St. Jerome with skull on tableI have found a physical outlet for Royal Orders.. I’ve just sent the next book to Crushing Hearts Black Butterfly, the second of three Suicide novels for this arc. Yesterday, I began rereading the book I hope to submit next summer. Two sit in the can awaiting a round of revisions that will line them up with what’s already out there. The final volume, which is also the final Suicide novel, awaits more in-depth revision.

“How,” you may ask,” do you keep it all straight?”

It can be a challenge. Especially now as I go back and refresh the earlier books. The Amargosa Trilogy is receiving a complete line edit, new covers, and expanded material ahead of rerelease. So, I’m doing that. Next year’s project, aside from planning what’s next, involves rewriting two novellas involving Tishla into one coherent novel, followed by Douglas Best’s adventures with the Marilynists getting rolled into one. I still don’t know what to do with Broken Skies and Warped.

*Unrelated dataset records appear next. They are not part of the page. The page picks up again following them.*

{"formula": "amorphous oxide with a metal composition of In:Ga:Zn = 1:2:1", "case": "O atom (neighbours Ga at 1.86 Å (which has 5 O), In at 2.08 Å (5 O), In at 2.08 Å (5 O)), melt-quench model no. 2, without defects", "xc": "HSE06 ΔSCF on r²SCAN geometries", "remark": "not checked against measurements; a learned potential made the glass", "XPS chemical shift ΔEb of the O 1s level relative to its mean in the defect-free film [eV]": -0.37}
{"formula": "gas-phase dissociative ionization e⁻ + Zr(NEtMe)3 → Zr(NEtMe)2⁺ (rearranged) + NEtMe + 2 e⁻", "xc": "ωB97M-V//ωB97X-D3(BJ)", "remark": "not checked against measurements", "thermochemical reaction threshold ΔE(0 K) [eV]": 8.85}
{"formula": "isolated Al adatom on Co(0001)", "case": "unreacted with the surface", "xc": "RPBE", "remark": "the same calculation in r2SCAN+rVV10 missed its lab check", "energy released on adsorbing a free atom from vacuum (positive if exothermic) [eV]": 3.13}
{"formula": "clean Ru(0001)", "case": "tricarbonyl(trimethylenemethane)ruthenium adsorbed on a full inhibitor layer of acetylacetone (enol) (bound by Hacac → C5H7O2* + ½ H2; 2.5 per nm²), lateral cell area: 1.57 nm²", "xc": "rev-vdW-DF2//r²SCAN+rVV10", "remark": "not checked against measurements", "ΔE_ads for the molecularly adsorbed state (negative = stable) [eV]": -0.47}
{"formula": "gaseous TiOCl", "case": "name: chlorooxotitanium", "xc": "ωB97X-D3(BJ)", "vibrational wavenumber in the harmonic approximation (mode 1 out of 3, lowest first) [cm⁻¹]": 109, "vibrational wavenumber in the harmonic approximation (mode 2 out of 3, lowest first) [cm⁻¹]": 403, "vibrational wavenumber in the harmonic approximation (mode 3 out of 3, lowest first) [cm⁻¹]": 1077}
{"formula": "amorphous oxide with a metal composition of In:Ga:Zn = 4:2:3", "case": "O atom (bonded to 2 In and 1 Ga at 1.87 to 2.14 Å), melt-quench model no. 2, without defects", "xc": "r²SCAN with semicore states", "remark": "such values missed their lab check; a learned potential made the glass; the sign means little, as η is near 1", "C_Q (e²qQ/h) of ¹⁷O [MHz]": 4.31}
{"formula": "amorphous SiO2 film surface with an areal OH density of 4.1/nm²", "case": "reaction benzaldehyde → C7H6O* (in which the surface's O-Si bond parts), lateral cell area: 1.45 nm²", "xc": "optB88-vdW//r²SCAN+rVV10", "remark": "not checked against measurements; one patch of a glass that a learned potential made; the slab has a lower form", "ΔE, separated reactants → adsorbed products [eV]": -1.41}
{"formula": "otherwise H-terminated Si(001)-(2×1)", "case": "reaction Ga(C2H5)3(g) → Ga(C2H5)2* + C2H5* (dissociative adsorption) at the two atoms of one dimer (bare Si and bare Si), 2.36 nm² slab cell", "xc": "HSE06-D3(BJ)//r²SCAN+rVV10", "remark": "not checked against measurements", "adsorption energy before reaction, E(adsorbed) − E(separated) [eV]": -1.20, "product energy referenced to the separated reactants [eV]": -3.33}
{"formula": "HfO2 on In-terminated InP(001)", "case": "Hf atom (bonded to 6 O at 2.01 to 2.20 Å; 5.8 Å into the amorphous HfO2 from the interface) in a stack", "xc": "r²SCAN ΔSCF on HSE06 geometries", "remark": "atoms' shifts narrowly missed their lab check; one small model of the interface; the frozen core made Hf's shifts 21% too large in test molecules", "Hf 4f chemical shift from the average binding energy in the bulk-like region of the amorphous HfO2 [eV]": 0.01}
{"formula": "an adlayer of OH on Si-terminated Mo5Si3(110)", "case": "1.01 nm² cell", "xc": "rev-vdW-DF2", "remark": "not checked against measurements", "E_f per adsorbate at 1.0 nm⁻² (average, referenced to H2O(g) and H2(g)) [eV]": -1.00, "E_f per adsorbate at 4.0 nm⁻² (average, referenced to H2O(g) and H2(g)) [eV]": -0.94, "E_f per adsorbate at 6.0 nm⁻² (average, referenced to H2O(g) and H2(g)) [eV]": -0.92, "E_f per adsorbate at 8.0 nm⁻² (average, referenced to H2O(g) and H2(g)) [eV]": -0.92, "E_f per adsorbate at 9.9 nm⁻² (average, referenced to H2O(g) and H2(g)) [eV]": -0.92, "E_f per adsorbate at 11.9 nm⁻² (average, referenced to H2O(g) and H2(g)) [eV]": -0.89}
{"formula": "clean, atomically smooth (110) surface of body-centered cubic tungsten", "case": "(1×1) surface cell", "xc": "PBEsol + Boltzmann transport", "remark": "the same calculation in r2SCAN missed its lab check", "non-specularity 1 − p of electron scattering (0 if specular)": 0.059, "(ρ_film − ρ0)·t/2 for a thick film with two identical surfaces, averaged over current directions [μΩ cm nm]": 0.79, "thickness-normalized surface resistivity contribution, Δρ·t per surface, thick film, [001] current direction [μΩ cm nm]": 0.60, "thickness-normalized surface resistivity contribution, Δρ·t per surface, thick film, [1-10] current direction [μΩ cm nm]": 0.98, "complement of the specularity parameter, 1 - p, before structural relaxation (0 for specular scattering)": 0.064, "dρ/d(1/t) per surface in the thick-film limit for specularity parameter p = 0 [μΩ cm nm]": 13.42}
{"formula": "clean Cu(111)", "case": "reaction Hf(MeCp)2Me(OMe) → C14H19HfO* + H* (by C-H scission; Hf(MeCp)2Me(OMe) = methoxo(methyl)bis(methylcyclopentadienyl)hafnium), 1.48 nm² supercell, gas pressure 10 Pa", "xc": "transition-state theory on rev-vdW-DF2//r²SCAN+rVV10", "remark": "this method missed its lab check on sticking probabilities; assumes that the H is carried off", "log10 of the net turnover frequency in s⁻¹ at 150 °C, neglecting competing reactions": -7.6, "log10 of the net turnover frequency in s⁻¹ at 250 °C, neglecting competing reactions": -6.8, "log10 of the net turnover frequency in s⁻¹ at 350 °C, neglecting competing reactions": -6.2, "log10 of the net turnover frequency in s⁻¹ at 450 °C, neglecting competing reactions": -5.8}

And then we have my obligations as Jim Winter. I’ve already talked about doing the next Holland Bay sequel as a NaNoWriMo project. That’s a lot of work for a 30-day writing sprint. But then Suicide Run was written in a month. So was Checkmate.

How do I do it?

For starters, writing and revising are not the same thing. Even when you’re writing new material for a book. I began Holland Bay in 2007. I subbed it to an agent in 2015, and made subsequent tweaks despite swearing off crime forever when it didn’t get across the transom. (Guess I got proven wrong, didn’t I?) But maybe the first 18 months was actually original work. I let it lie for a year and did a more focused rewrite after three years. That took the more common time to write a novel, about three months. I rewrote it again to narrow the focus. Then a reader pointed out its flaws. That rewrite took about six weeks. An agent who ultimately passed asked for more pointed revisions. That took a month. Line edits from Down & Out took a week.

Now I have one that needs an outline, one being prepped for an alpha reader, one going out to betas, and one sitting on Sarah Brandon Davis’s hard drive. Oh, and the second Holland Bay novel will come back for copy edit revisions somewhere in all that. Is that hard?

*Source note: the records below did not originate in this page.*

Simulation summary

| Compound | Symmetry | Functional | Result |
|---|---|---|---|
| orthorhombic La2Pt4Al5 | Fmmm, #69 | DFT (r2SCAN) | unscreened plasma energy of free electrons 3.68 eV; least unscreened plasma energy over polarisations 2.99 eV; lowest plasmon 15.37 eV; sunlight absorbed by an opaque piece 42 %; daylight through a 10 nm film 28 %; width of hyperbolic range 0.00 eV |
| Y2RuZn6 | P-3m1 | DFT (r2SCAN) | unscreened plasma energy of free electrons 3.49 eV; least unscreened plasma energy over polarisations 3.43 eV; lowest plasmon 13.91 eV; sunlight absorbed by an opaque piece 40 %; daylight through a 10 nm film 17 %; width of hyperbolic range 0.00 eV |
| cubic V6SiP | Pm-3, #200 | DFT (r2SCAN) | unscreened plasma energy of free electrons 3.11 eV; lowest plasmon 20.60 eV; sunlight absorbed by an opaque piece 38 %; daylight through a 10 nm film 14 %; mean interband ε2 from 800 to 2500 nm 50 |
| C20H28AuS6 | P-1 | r2SCAN+rVV10 | unscreened plasma energy of free electrons 0.72 eV; least unscreened plasma energy over polarisations 0.01 eV; lowest plasmon 0.50 eV; interband onset 0.70 eV; width of clear window above plasmon 0.20 eV; sunlight absorbed by an opaque piece 86 % |
| tetragonal BaAgInSn2 | I-4m2, #119 | DFT (r2SCAN) | unscreened plasma energy of free electrons 2.88 eV; least unscreened plasma energy over polarisations 2.59 eV; lowest plasmon 11.01 eV; sunlight absorbed by an opaque piece 44 %; daylight through a 10 nm film 20 %; width of hyperbolic range 0.00 eV |
| LaAuZn2Ga | Imm2 | DFT (r2SCAN) | unscreened plasma energy of free electrons 5.13 eV; least unscreened plasma energy over polarisations 5.02 eV; lowest plasmon 12.30 eV; plasmonic quality −ε1/ε2 at 633 nm 0.25; sunlight absorbed by an opaque piece 37 %; daylight through a 10 nm film 29 % |
| monoclinic La8Au2Zn | C2/m, #12 | DFT (r2SCAN) | unscreened plasma energy of free electrons 2.55 eV; least unscreened plasma energy over polarisations 2.28 eV; lowest plasmon 10.89 eV; plasmonic quality −ε1/ε2 at 633 nm 0.51; sunlight absorbed by an opaque piece 33 %; daylight through a 10 nm film 22 % |
| trigonal HfMnAs2 | P-3m1, #164 | DFT (r2SCAN) | unscreened plasma energy of free electrons 3.32 eV; least unscreened plasma energy over polarisations 2.64 eV; lowest plasmon 18.60 eV; plasmonic quality −ε1/ε2 at 633 nm 0.07; sunlight absorbed by an opaque piece 46 %; daylight through a 10 nm film 31 % |
| hexagonal ZrTi6Sb6 | P6/mmm, #191 | DFT (r2SCAN) | unscreened plasma energy of free electrons 2.86 eV; least unscreened plasma energy over polarisations 2.80 eV; lowest plasmon 17.49 eV; sunlight absorbed by an opaque piece 47 %; daylight through a 10 nm film 24 %; width of hyperbolic range 0.00 eV |
| SrCaPtGa | Amm2 | DFT (r2SCAN) | unscreened plasma energy of free electrons 4.08 eV; least unscreened plasma energy over polarisations 2.42 eV; lowest plasmon 7.42 eV; plasmonic quality −ε1/ε2 at 633 nm 0.57; sunlight absorbed by an opaque piece 43 %; daylight through a 10 nm film 45 % |
| tetragonal La2YInC | P4/mmm, #123 | DFT (r2SCAN) | unscreened plasma energy of free electrons 1.46 eV; lowest plasmon 12.08 eV; sunlight absorbed by an opaque piece 51 %; daylight through a 10 nm film 27 %; width of hyperbolic range 0.00 eV; mean interband ε2 from 800 to 2500 nm 23 |
| orthorhombic Au3ZnGa2 | Pmmn, #59 | DFT (r2SCAN) | unscreened plasma energy of free electrons 5.94 eV; least unscreened plasma energy over polarisations 5.82 eV; lowest plasmon 11.23 eV; plasmonic quality −ε1/ε2 at 633 nm 0.40; sunlight absorbed by an opaque piece 29 %; daylight through a 10 nm film 14 % |
| Mg5Al2Sn | I4/mcm | DFT (r2SCAN) | unscreened plasma energy of free electrons 5.24 eV; least unscreened plasma energy over polarisations 4.99 eV; lowest plasmon 12.63 eV; plasmonic quality −ε1/ε2 at 633 nm 0.89; sunlight absorbed by an opaque piece 22 %; daylight through a 10 nm film 16 % |
| orthorhombic Au4SiBi | Cmcm, #63 | DFT (r2SCAN) | unscreened plasma energy of free electrons 4.50 eV; least unscreened plasma energy over polarisations 3.94 eV; lowest plasmon 11.21 eV; plasmonic quality −ε1/ε2 at 633 nm 0.32; sunlight absorbed by an opaque piece 35 %; daylight through a 10 nm film 19 % |
| orthorhombic Sr3Mg2Au3Sn | Amm2, #38 | DFT (r2SCAN) | unscreened plasma energy of free electrons 3.11 eV; least unscreened plasma energy over polarisations 2.08 eV; lowest plasmon 9.75 eV; plasmonic quality −ε1/ε2 at 633 nm 0.49; sunlight absorbed by an opaque piece 38 %; daylight through a 10 nm film 36 % |
| In4Sb3Se | I-42m | r2SCAN+rVV10 | unscreened plasma energy of free electrons 2.89 eV; least unscreened plasma energy over polarisations 2.34 eV; lowest plasmon 1.10 eV; width of clear window above plasmon 0.00 eV; sunlight absorbed by an opaque piece 65 %; daylight through a 10 nm film 41 % |
| orthorhombic CaNiTa2N4 | Cmcm, #63 | DFT (r2SCAN) | unscreened plasma energy of free electrons 1.54 eV; least unscreened plasma energy over polarisations 0.97 eV; lowest plasmon 14.10 eV; sunlight absorbed by an opaque piece 61 %; daylight through a 10 nm film 31 %; width of hyperbolic range 0.26 eV |
| tetragonal AuSn4 | I41/a, #88 | DFT (r2SCAN) | unscreened plasma energy of free electrons 6.17 eV; least unscreened plasma energy over polarisations 6.04 eV; lowest plasmon 13.07 eV; plasmonic quality −ε1/ε2 at 633 nm 0.98; sunlight absorbed by an opaque piece 21 %; daylight through a 10 nm film 14 % |
| tetragonal Sc5BS4 | I4/m, #87 | DFT (r2SCAN) | unscreened plasma energy of free electrons 4.07 eV; least unscreened plasma energy over polarisations 3.86 eV; lowest plasmon 12.14 eV; sunlight absorbed by an opaque piece 58 %; daylight through a 10 nm film 47 %; width of hyperbolic range 0.00 eV |
| tetragonal LaMgIrSi2 | I-4m2, #119 | DFT (r2SCAN) | unscreened plasma energy of free electrons 3.29 eV; least unscreened plasma energy over polarisations 3.21 eV; lowest plasmon 15.36 eV; sunlight absorbed by an opaque piece 48 %; daylight through a 10 nm film 28 %; width of hyperbolic range 0.00 eV |
| tetragonal Y2Ni4AgGe3 | P-4m2, #115 | DFT (r2SCAN) | unscreened plasma energy of free electrons 4.36 eV; least unscreened plasma energy over polarisations 3.90 eV; lowest plasmon 15.15 eV; plasmonic quality −ε1/ε2 at 633 nm 0.27; sunlight absorbed by an opaque piece 41 %; daylight through a 10 nm film 34 % |
| rhombohedral La6CoRhPt2 | R3, #146 | DFT (r2SCAN) | unscreened plasma energy of free electrons 2.24 eV; lowest plasmon 10.86 eV; plasmonic quality −ε1/ε2 at 633 nm 0.15; sunlight absorbed by an opaque piece 44 %; daylight through a 10 nm film 29 %; width of hyperbolic range 0.00 eV |
| Ni2RhGe | P4/mmm | DFT (r2SCAN) | unscreened plasma energy of free electrons 3.18 eV; least unscreened plasma energy over polarisations 2.75 eV; lowest plasmon 17.92 eV; plasmonic quality −ε1/ε2 at 633 nm 0.12; sunlight absorbed by an opaque piece 36 %; daylight through a 10 nm film 14 % |
| tetragonal La2MgAu4Al3 | P-4m2, #115 | DFT (r2SCAN) | unscreened plasma energy of free electrons 4.06 eV; least unscreened plasma energy over polarisations 2.68 eV; lowest plasmon 11.47 eV; plasmonic quality −ε1/ε2 at 633 nm 0.38; sunlight absorbed by an opaque piece 37 %; daylight through a 10 nm film 33 % |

Other than the stupid writer’s trick of cramming 80-90K words into a month, not really. For starters, I’ve already done this several times. The books out with betas do not exist to me until I get the red ink back. Neither do the ones with editors. Only what I’m planning and what I’m currently revising count. In other words, what’s in front of me.

And I am one of those who believes the old saw of “Write everyday.” So, I do. I work on things you will never read and are for my own amusement, maybe a few others. I wrote the fictional memoir of a rock star character a few years back. You’ll never read it because, at some point, I’m going to delete everything I’ve ever written about him (except a short story that will show up in a Jim Winter collection eventually.) The same with some Star Trek stories written mainly to amuse myself. At this point, I really don’t need to find a replacement for alt.startrek.creative (Wow! Usenet! Boy, am I old!) to get in front of people because I’m writing original material.

And then there are the shorts. I have few, if any, scifi shorts out there, and a whole new crime fiction landscape has sprung up for Jim Winter to play in. So, I’m not hurting for original words.

But it is a juggling act. It’s possible.